I'd say something if I saw someone being bullied. I'd tell them to leave the area while I tried to talk sense into the bullies.

 
I was bullied a lot in school. My 2nd grade teachers would call me stupid to my face when I asked for help on assignments, then call me a crybaby if I cried, and finally make me repeat the assignments I asked for help with over and over for weeks at a time. They also encouraged my classmates to bully me. "Why are you so stupid?" "Who else thinks [My Name] is stupid?" "No one else has trouble with it, so you must be stupid." "Crybaby!" "You're never going to pass 2nd grade." ...And those are just the ones I remember.

I was also bullied by other kids throughout school. It got particularly bad in 6th grade when a bunch of boys would harass me day after day and the teachers would just say that boys will be boys. About halfway through the school year, one of them pinned me to a locker and tried to force me to kiss him and grabbed my hands so I couldn't push him away. I kicked him in the shins, broke one of my hands free, punched him in the face and went to tell a teacher. I got suspended for assaulting him and he got a stern talk. Boys will be boys, apparently.

One of the few things I learned from being bullied is how not to be a bully.

 
I was bullied a lot in my first two primary schools, even going home a few times with large bruises and cuts. I think it was because I was the smallest and the youngest in the class, also because I was the little English girl in a school of Scottish kids.

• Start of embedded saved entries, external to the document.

Simulation summary

Q: What does r²SCAN give for WRu₃N₄ in Cmm2?
A: The calculated VBM–CBM gap is 0.00 eV.

Task: estimate the rev-vdW-DF2 result for HfTeCl₂ in R3m.
Answer: formation energy from the elements -1.09 eV atom⁻¹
r2SCAN meta-GGA predicts that MnPd5Au6 (Immm) has a mean net atomic charge of Mn from Bader analysis of 1.09 e, a mean net atomic charge of Pd from Bader analysis of 0.00 e and a mean net atomic charge of Au from Bader analysis of -0.19 e.
r2SCAN meta-GGA gives CaPdAl2 (Pnma) a mean net atomic charge of Ca from Bader analysis of 1.36 e, a mean net atomic charge of Pd from Bader analysis of -3.04 e and a mean net atomic charge of Al from Bader analysis of 0.84 e.
r2SCAN+rVV10 predicts that Rb2CdUTe4 (P2/m) has a mean net atomic charge of Rb from Bader analysis of 0.77 e, a mean net atomic charge of Cd from Bader analysis of 0.73 e, a mean net atomic charge of U from Bader analysis of 1.79 e and a mean net atomic charge of Te from Bader analysis of -1.02 e.
r2SCAN+rVV10 gives La6RhSe3S2 (C2/m) a mean net atomic charge of La from Bader analysis of 1.55 e, a mean net atomic charge of Rh from Bader analysis of -1.85 e, a mean net atomic charge of Se from Bader analysis of -1.44 e and a mean net atomic charge of S from Bader analysis of -1.56 e.
r2SCAN meta-GGA gives CsYBe2F8 (R32) a mean net atomic charge of Cs from Bader analysis of 0.95 e, a mean net atomic charge of Y from Bader analysis of 2.43 e, a mean net atomic charge of Be from Bader analysis of 1.78 e and a mean net atomic charge of F from Bader analysis of -0.87 e.
r2SCAN+U predicts that Ba2CeWO6 (P-1) has a mean net atomic charge of Ba from Bader analysis of 1.58 e, a mean net atomic charge of Ce from Bader analysis of 2.07 e, a mean net atomic charge of W from Bader analysis of 2.87 e and a mean net atomic charge of O from Bader analysis of -1.35 e.
r2SCAN meta-GGA gives La4MgPd15 (P4/mmm) a mean net atomic charge of La from Bader analysis of 1.47 e, a mean net atomic charge of Mg from Bader analysis of 1.61 e and a mean net atomic charge of Pd from Bader analysis of -0.50 e.
r2SCAN+U gives pyrochlore Mn2In2O7 a mean net atomic charge of Mn from Bader analysis of 2.04 e, a mean net atomic charge of In from Bader analysis of 2.01 e and a mean net atomic charge of O from Bader analysis of -1.16 e.
r2SCAN meta-GGA gives ordered LaIn1.5Ga0.5 (Fmmm) a mean net atomic charge of La from Bader analysis of 1.45 e, a mean net atomic charge of In from Bader analysis of -0.73 e and a mean net atomic charge of Ga from Bader analysis of -0.71 e.
r2SCAN meta-GGA predicts that V2CrPtN (P4/mmm) has a mean net atomic charge of V from Bader analysis of 1.29 e, a mean net atomic charge of Cr from Bader analysis of 1.03 e, a mean net atomic charge of Pt from Bader analysis of -1.83 e and a mean net atomic charge of N from Bader analysis of -1.78 e.
r2SCAN meta-GGA gives Sc4Cu2In5 (P2/m) a mean net atomic charge of Sc from Bader analysis of 1.47 e, a mean net atomic charge of Cu from Bader analysis of -1.22 e and a mean net atomic charge of In from Bader analysis of -0.69 e.
r2SCAN meta-GGA gives BaAuGa2Sn (I4mm) a mean net atomic charge of Ba from Bader analysis of 1.28 e, a mean net atomic charge of Au from Bader analysis of -1.08 e, a mean net atomic charge of Ga from Bader analysis of 0.10 e and a mean net atomic charge of Sn from Bader analysis of -0.40 e.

Cu (Fm-3m), Ru-B pair (Ru on Cu's site and interstitial B), 108-site supercell by PBEsol on rescaled r²SCAN geometries (remark: not checked against measurements; the lone B has another site of nearly the same energy) -> E_bind for the most energetically favourable geometry found (positive if bound) 0.821 eV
{"formula": "triclinic HFeO2", "sg": "No. 2", "case": "P = 6 GPa", "experiment": "HFeO2 (Cmc21) at ambient pressure: volume = 9.32 Å³/atom (diffraction)", "xc": "DFT-LDA", "volume [Å³/atom]": 8.0}
{"formula": "monoclinic RuNiSi2", "sg": "No. 4", "case": "ε_[001] = -3%, uniaxial", "xc": "DFT (PBEsol)", "lowest zone-center optical phonon frequency (negative if imaginary) [cm⁻¹]": 139.1}
{"formula": "WO2", "sg": "P63/mmc", "xc": "rVV10", "bulk modulus [GPa]": 112}
{"formula": "γ-Ge3N4", "sg": "Fd-3m", "xc": "PET-OMAD-S (machine-learned potential)", "volume [Å³/atom]": 9.9}
{"formula": "In2SeS", "sg": "R3m", "case": "+2.25% shear strain between [1-100] and [0001]", "xc": "DFT-LDA", "lowest zone-center optical phonon frequency (negative if imaginary) [cm⁻¹]": 41.98}
{"formula": "SnWO5", "sg": "Pmc21", "xc": "MACE-MPA-0 (machine-learned potential)", "volume [Å³/atom]": 17.3}
{"formula": "trigonal HfSSe", "sg": "No. 156", "case": "biaxially strained by +1% in the (0001) plane", "xc": "PET-OMAD-S+D3(BJ) (machine-learned potential)", "energy relative to the unstrained structure [meV per atom]": 1.883, "average of the two in-plane principal stresses (tension taken as positive) [GPa]": 1.389}
{"formula": "MoSSe", "case": "2D form", "xc": "MACE-MPA-0 (machine-learned potential)", "remark": "without LO-TO splitting", "highest Γ-point phonon frequency [cm⁻¹]": 410}
{"formula": "orthorhombic Mn3Fe2RuAs3", "sg": "No. 38", "xc": "DFT (PBE)", "length of lattice vector a [Å]": 3.462, "lattice constant b [Å]": 11.02, "c [Å]": 6.468, "crystallographic density Dx [g cm⁻³]": 8.109, "average nearest-neighbor distance ⟨dNN⟩ [Å]": 2.441, "d_min(Mn–first shell) [Å]": 2.508}
{"formula": "monoclinic In3TeSeS", "sg": "No. 8", "xc": "SevenNet-0+D3(BJ) (machine-learned potential)", "remark": "without LO-TO splitting", "highest Γ-point phonon frequency [cm⁻¹]": 267}
{"formula": "cubic LaYOsMg", "sg": "No. 216", "xc": "PET-MAD-S 1.6 (machine-learned potential)", "polycrystalline longitudinal sound velocity [km s⁻¹]": 3.361, "S-wave velocity of the polycrystalline material [km s⁻¹]": 1.610, "Debye temperature ΘD from the average sound velocity [K]": 188.2}
{"formula": "Ti3CN2", "sg": "C2/m", "xc": "AM05", "mean density of states in a window of roughly ±0.4 eV centred on EF [states/eV per atom]": 0.354}
{"formula": "orthorhombic VNb2WC4", "sg": "No. 25", "xc": "MACE-MPA-0 (machine-learned potential)", "volume [Å³/atom]": 10.8}
{"formula": "HfTaC2", "sg": "P4/mmm", "case": "at 20 GPa", "xc": "DFT (PBE)", "mean density of states in a window of roughly ±0.2 eV centred on EF [states/eV per atom]": 0.259}
{"formula": "γ-P3N5", "case": "biaxially strained by -3.6% in the (001) plane", "xc": "DFT-LDA", "remark": "without LO-TO splitting", "highest Γ-point phonon frequency [cm⁻¹]": 1211}
{"formula": "hexagonal Co2Si", "sg": "No. 194", "xc": "DFT (PBEsol)", "mean density of states in a window of roughly ±0.2 eV centred on EF [states/eV per atom]": 0.889}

LAK on r2SCAN geometries run on low-density non-crystalline InGaZnO4 (mass density 5.53 g/cm³), In atom (bonded to 4 O; to 5 O without the defect; 3.48 Å from the defect) at interstitial H (charge +1; as a hydroxyl; nearest metals Zn at 2.6 Å, In at 2.7 Å, In at 2.8 Å, Ga at 3.2 Å and Ga at 3.2 Å) (remark: such values missed their lab check, which had only other elements; a learned potential made the glass; includes a lasting rearrangement of the glass) finished: C_Q(¹¹⁵In) = -273 MHz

DFT results

Compound, Symmetry, Functional, "Signed inversion gap at the r2SCAN level (positive if normal, negative if inverted) [eV]"
SrCa3Pb2Sn2Po6Te2, Fmmm, r2SCAN with spin-orbit coupling, -0.55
Computed values

formula; symmetry; case; theory; result; experiment
In₂SbBi; No. 122; -; DFT (PBEsol); bulk modulus 39 GPa; -
Sc₂Lu₂N₂O₃; No. 8; -; r2SCAN+D3(BJ)-ATM; electron effective mass 1.01 m_e; -
Ta₄Sr₂Ca₅BaO₁₈; No. 174; -; DFT (PBEsol); formation energy -3.1 eV/atom; -
W₂ZrTiN₄; No. 38; lattice fixed to that of TiNbW₂N₄; r2SCAN+SOC; density of states within about 0.2 eV of the Fermi level 0.142 states/eV per atom; -
Ba₂N₂Cl; No. 15; -; HISS; volume 23 Å³/atom; -
Al₄RhCaSi₂; No. 123; -; r2SCAN meta-GGA; "density of states within about 0.2 eV of the Fermi level 0.180 states/eV per atom; shear modulus (Hill average) 60.70 GPa; Young's modulus (Hill average) 151.1 GPa; elastic constant C11 176.4 GPa; elastic constant C12 52.87 GPa; elastic constant C13 61.90 GPa"; -
Ni₂AuAgSr₂Si₄; No. 21; -; DFT (PBEsol); volume 18 Å³/atom; -
TaCsO₃; No. 65; -; DFT (PBEsol); formation energy -2.6 eV/atom; -
SnZnAg₂S₄; No. 7; (001) plane strained biaxially by -0.75%; HSE06 hybrid DFT; calculated band gap 1.8 eV; -
Hf3N4; C2/m; -0.75% biaxial strain in the (001) plane; r2SCAN meta-GGA; lowest optical phonon at the zone centre (negative if imaginary) 90.96 cm⁻¹; -
Al₂Ga₂In₃N₇; No. 119; -; DFT-LDA; volume 13 Å³/atom; -
TaZr₂CN; No. 5; -; HSE06 hybrid DFT; calculated band gap 0.0 eV; -
GaCuZr; No. 187; -; r2SCAN meta-GGA; "density of states within about 0.4 eV of the Fermi level 0.400 states/eV per atom; Drude plasma energy (mean over directions) 2.513 eV; Drude plasma energy (in the basal plane) 2.796 eV; Drude plasma energy (along c) 1.817 eV; resistivity times mean free path, ρλ (mean over directions) 34.96 10⁻¹⁶ Ω m²; resistivity times mean free path, ρλ (in the basal plane) 29.60 10⁻¹⁶ Ω m²"; -
ScCd3AlO6; R3m; at 12 GPa; GW (G0W0 from PBEsol); calculated smallest direct gap 1.875 eV; -
hcp Ga; P63/mmc; -; DFT-LDA; volume 17 Å³/atom; Ga (Cmcm): volume = 18.63 Å³/atom (220 K, diffraction)
TiSiC₂; No. 160; (0001) plane strained biaxially by +2%; r2SCAN meta-GGA; "lattice constant a 3.247 Å; lattice constant c 31.65 Å; density 3.446 g/cm³; mean distance to the nearest neighbour 1.946 Å; shortest distance from Si to its first shell of neighbours 1.882 Å; longest distance from Si to its first shell of neighbours 1.970 Å"; -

We ran r2SCAN meta-GGA on an O atom (neighbours Zn at 1.95 Å (which has 4 O), Ga at 1.97 Å (4 O), Zn at 2.02 Å (4 O), Zn at 2.18 Å (5 O)) in a-InGaZnO$_4$ (cooling rate 3 K/ps) (defect-free, melt-quenched sample 2) (remark: not checked against measurements; a learned potential made the glass) and found that its initial-state ΔBE(O 1s) vs. the O mean in the defect-free film is 0.36 eV.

{"compound": "HfO₄W", "space_group": "#129", "method": "r2SCAN meta-GGA", "crystal density [g/cc]": 11.48, "average nearest-neighbor distance ⟨dNN⟩ [Å]": 2.148, "unit cell dimension a [Å]": 3.548, "lattice parameter c [Å]": 9.793, "average of the 4 shortest interatomic distances from the W site [Å]": 2.135}
{"compound": "Hf₂Se₁₀V₂W", "space_group": "#164", "method": "r2SCAN+rVV10", "cell volume per atom [A^3/atom]": 22.4}
{"compound": "AlSTe", "space_group": "#14", "system": "lattice parameters set to InTeS values", "method": "revTPSS", "density of states within about 0.4 eV of the Fermi energy [states/eV per atom]": 0.177}
{"compound": "CuNiO₂", "space_group": "#12", "system": "moments aligned ↑↑↓", "method": "HSE06 hybrid DFT", "remark": "doubtful", "magnetic energy difference E − E(FM start) [meV per Ni atom]": 53.95}
{"compound": "C6H16Al2Cl4N2", "space_group": "P-1", "method": "rVV10", "calculated band gap [eV]": 5.23}
{"compound": "C₁₀H₁₀I₂CdN₆O₂", "space_group": "#2", "method": "r2SCAN+D3(BJ)", "remark": "doubtful", "electron effective mass [m0]": 4.80}
{"compound": "PbSe₂Sn₂Te", "space_group": "#156", "method": "r2SCAN meta-GGA", "remark": "doubtful: the cell may not be fully relaxed", "lattice parameter c [Å]": 10.72, "average nearest-neighbor distance ⟨dNN⟩ [Å]": 3.055}
{"compound": "MgVO3", "space_group": "Cmcm", "method": "rSCAN", "power reflection coefficient at 589 nm [%]": 14.47, "n at 589 nm": 2.173, "imaginary refractive index (589 nm)": 0.306, "n at 193 nm": 2.014, "imaginary refractive index (193 nm)": 0.892}
{"compound": "Cd2AsCl", "space_group": "R3m", "method": "PET-OMAD-S (machine-learned potential)", "remark": "without LO-TO splitting", "top zone-centre optical mode [cm-1]": 222}
{"compound": "Ni10HgAu", "space_group": "C2/m", "system": "+2.25% shear strain between [010] and [100]", "method": "HSE12s", "calculated band gap [eV]": 0.00}
{"compound": "PbBi2Ta2O9", "space_group": "I4/mmm", "method": "MN15-L", "onset of the high-absorption region (α ≥ 10/μm) [eV]": 4.248, "power reflection coefficient at 589 nm [%]": 18.13, "n at 589 nm": 2.483, "imaginary refractive index (589 nm)": 0.000, "n at 193 nm": 2.509, "imaginary refractive index (193 nm)": 1.829}
{"compound": "Ca2TaO4", "space_group": "I4/mmm", "method": "r2SCAN meta-GGA", "formation energy from the elements [eV atom⁻¹]": -3.02}
{"compound": "Fe₃Hf₄Pt", "space_group": "#123", "method": "DFT (PBEsol)", "remark": "without LO-TO splitting", "top zone-centre optical mode [cm-1]": 235}
{"compound": "BaSr3O4", "space_group": "Pm-3m", "method": "AM05+U", "electron effective mass [m0]": 0.51}
{"compound": "ordered Hf₀.₅Ti₀.₅O₂", "space_group": "#119", "method": "PBEsol+U", "calculated Eg^dir [eV]": 2.895}
{"compound": "Mo₂ReS₄Se₂", "space_group": "#8", "method": "DFT-LDA", "remark": "doubtful: the average over energy may be far from the value at the Fermi level itself, and can even change the other way", "density of states within about 0.2 eV of the Fermi energy [states/eV per atom]": 0.571}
## amorphous InGaZnO4 of low density (5.24 g/cm³), Ga atom (bonded to 4 O; 2.99 Å from the defect) at interstitial H (charge -1; as H on metal; nearest metals Ga at 1.6 Å, Zn at 1.8 Å, Ga at 3.0 Å, Zn at 3.2 Å and Ga at 3.3 Å)
r²SCAN results
remark: such values missed their lab check; a learned potential made the glass; usually not the lowest form at this charge
C_Q (e²qQ/h) of ⁷¹Ga: 19.1 MHz
asymmetry η$_{Q}$ of the quadrupole coupling tensor: 0.62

Simulation summary

In5AlGa2PAs7 in Pm, -3% biaxial strain in the (100) plane | HSE06 | computed lowest direct bandgap: 0.873 eV | strain energy per atom: 19.80 meV atom⁻¹ | mean biaxial stress (tension positive): -4.075 GPa
PbMgS2 in P3m1, on the lattice of PbCdS2 | PBEsol | computed lowest direct bandgap: 1.734 eV
SrLi6F8 in R-3 | HSE06 | computed lowest direct bandgap: 9.835 eV
chalcopyrite-type CuPN2, -0.8% uniaxial strain along [001] | HSE06 | computed lowest direct bandgap: 3.759 eV | 50th-percentile optical transition energy: 10.16 eV | strain energy per atom: 0.433 meV atom⁻¹ | stress along the uniaxial loading direction (positive for tension): -1.648 GPa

{"formula": "TlNb(AsO4)2", "sg": "P-3m1", "xc": "r2SCAN", "electron band mass [m₀]": 1.10}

Calculated properties

With r²SCAN+D3(BJ), we obtain for HfS2SeSn2Te3 in Cm (remark: doubtful: it includes the strain energy of another functional's geometry) a formation energy referenced to the Cm phases of HfSn2S2Se4 and HfSn2S2Te4 of -12.56 meV per atom.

It was better when I went to my third primary school though, and I wasn't bullied at all in secondary school. If anyone tried I just used to turn the joke on them. They left me alone after the first few attempts.

 
Technically, I have by a girlfriend. In short, I was always wrong, manipulate, controlled, compared to others(in negative ways, such as "You're just like <NameHere>"), and was somehow the root of her problems. At the time I didn't see it, but these days I recognize I was bullied by her.